▶ [ACTIVITY]: Produce as output only the lines below starting at the line with "[PBEsol] 3C-SiC (space" and continuing through the line with "[r2SCAN] C15 NbCr2", each one exactly as written.
#### INPUT FOR THIS TASK
[PBE] CoIr (space group P4mm): density = 16.29 g/cm³, mean distance to the nearest neighbour = 2.564 Å, lattice constant a = 2.680 Å, lattice constant c = 14.25 Å
[PET-OMat-S (machine-learned potential)] Pb5Zn3S7Se (space group P3m1) (remark: without LO-TO splitting): top optical phonon = 288 cm⁻¹
[LDA] 3R-niobium disulfide (space group R3m): density of states within about 0.2 eV of the Fermi level = 0.842 states/eV per atom, mean Fermi velocity = 2.640 10⁵ m/s
[PBE] PbSe2Zn (space group P3m1), at 1 GPa: volume = 30 Å³ per atom
[r2SCAN+D4] BiSbSTe2 (space group R3m), -2% biaxial strain in the (0001) plane: hole mass (harmonic mean over directions) = 1.134 m_e, energy relative to the unstrained cell = 6.608 meV/atom, mean in-plane stress, positive in tension = -1.748 GPa
[SevenNet-l3i5 (machine-learned potential)] HgSe2Zn (space group P3m1): bulk modulus = 48 GPa
[PBE] TiWO5 (space group Pmn21): longest distance from W to its first shell of neighbours = 2.182 Å
[PBE] Na4LiF5 (space group I4/mmm), -2% biaxial strain in the (001) plane: volume = 12 Å³ per atom
[GFN1-xTB (tight binding)] chlorargyrite (silver chloride), started as P21/m: volume = 22 Å³ per atom [lab value: volume = 21.33 Å³/atom (diffraction)]
[MACE-MPA-0 (machine-learned potential)] LiCu2P2 (space group I4/mmm): energy of formation = -0.3 eV per atom
[r2SCAN] gamma-tin nitride, at 12 GPa: lattice constant a = 8.879 Å, density = 7.823 g/cm³, mean distance to the nearest neighbour = 2.080 Å, shortest distance from N to its first shell of neighbours = 2.053 Å, longest distance from N to its first shell of neighbours = 2.147 Å, change in volume = -5.447 % [lab value: Sn3N4 (γ, spinel, Fd-3m) at ambient pressure: a = 9.037 Å, density = 7.42 g/cm³]
[PBEsol] LuAlO3 (space group R3c), -0.8% biaxial strain in the (0001) plane (remark: without LO-TO splitting): top optical phonon = 757 cm⁻¹
[LDA] In2SnTe4, 2D sheet, on the lattice of SnSc2Te4: density of states within about 0.2 eV of the Fermi level = 0.271 states/eV per atom
[PBE] TiAl2 (space group Cmmm), +1% uniaxial strain along [010]: longest distance from Ti to its first shell of neighbours = 3.034 Å, mean transverse strain = -0.221 %
[PBEsol] SrIr2 (space group Fd-3m): density of states within about 0.2 eV of the Fermi level = 1.032 states/eV per atom
[r2SCAN] MoN3Nb2 (space group P-6m2), +3% uniaxial strain along [1-100], other dimensions held: density of states within about 0.4 eV of the Fermi level = 0.370 states/eV per atom, energy relative to the unstrained cell = 16.53 meV/atom, uniaxial stress, positive in tension = 16.23 GPa
[PBE] As2ClCo2P (space group P2_1): calculated band gap = 0.0 eV
[PBE] Li2NbTaO6 (space group R-3), R-3 order with 0% unlike pairs: density = 5.542 g/cm³, mean distance to the nearest neighbour = 1.960 Å, lattice constant a = 5.250 Å, lattice constant c = 28.90 Å
[MACE-MPA-0+D3(BJ) (machine-learned potential)] ferroelectric lithium niobate (space group R3c): volume = 11 Å³ per atom [lab value: volume = 10.62 Å³/atom (300 K, diffraction)]
[PBEsol] PbCaHfZrO6 (space group F-43m): energy of formation = -2.9 eV per atom
[LDA (VWN)] hexagonal yttria (space group P-3m1): calculated band gap = 4.0 eV [lab value: Y2O3 (bixbyite, Ia-3): band gap = 5.5 eV]
[PBE] Mo5Nb2Ti (space group Cm), -2.4% biaxial strain in the (001) plane, other dimensions held: density of states within about 0.2 eV of the Fermi level = 0.635 states/eV per atom, energy relative to the unstrained cell = 32.53 meV/atom, mean in-plane stress, positive in tension = -13.43 GPa
[PBE] CoNiSi (space group Pnma): net moment = 0.0 μB per atom
[HSE06@PBE] MgO3Zn2 (space group I-4m2), +0.5% biaxial strain in the (100) plane: calculated smallest direct gap = 3.204 eV [lab value: MgO3Zn2 (alloy, P63mc): band gap = 3.99 eV (film, optical transmission)]
[r2SCAN+rVV10] O3S3W2 (space group Cmm2) (remark: doubtful): density of states within about 0.2 eV of the Fermi level = 0.033 states/eV per atom
[PBEsol] 3C-SiC (space group F-43m): calculated smallest direct gap = 4.459 eV [lab value: smallest direct gap = 6.0 eV (cubic, 300 K)]
[PBEsol] HfO8Ti3 (space group C222), at 16 GPa (remark: doubtful): hole mass (harmonic mean over directions) = 1.771 m_e
[PBEsol+D3(BJ)-ATM] tetragonal magnesium hydride: volume = 10 Å³ per atom [lab value: volume = 10.27 Å³/atom (diffraction)]
[r2SCAN] C15 NbCr2 (space group Fd-3m), -1% biaxial strain in the (111) plane: density of states within about 0.2 eV of the Fermi level = 0.912 states/eV per atom
[r2SCAN] As5In8P3 (space group Pm), Pm order with 42% unlike pairs: density = 5.246 g/cm³, mean distance to the nearest neighbour = 2.595 Å, lattice constant a = 10.44 Å, lattice constant b = 4.265 Å, lattice constant c = 10.45 Å, β of the conventional cell = 109.5 °
[PET-OMat-S (machine-learned potential)] CoNiAu2Sn4 (space group P2/m): volume = 20 Å³ per atom
[PBEsol] FeS6Ta3 (space group P6_322): volume = 16 Å³ per atom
########
▶ [ANSWER TO THE EXERCISE]:
[PBEsol] 3C-SiC (space group F-43m): calculated smallest direct gap = 4.459 eV [lab value: smallest direct gap = 6.0 eV (cubic, 300 K)]
[PBEsol] HfO8Ti3 (space group C222), at 16 GPa (remark: doubtful): hole mass (harmonic mean over directions) = 1.771 m_e
[PBEsol+D3(BJ)-ATM] tetragonal magnesium hydride: volume = 10 Å³ per atom [lab value: volume = 10.27 Å³/atom (diffraction)]
[r2SCAN] C15 NbCr2 (space group Fd-3m), -1% biaxial strain in the (111) plane: density of states within about 0.2 eV of the Fermi level = 0.912 states/eV per atom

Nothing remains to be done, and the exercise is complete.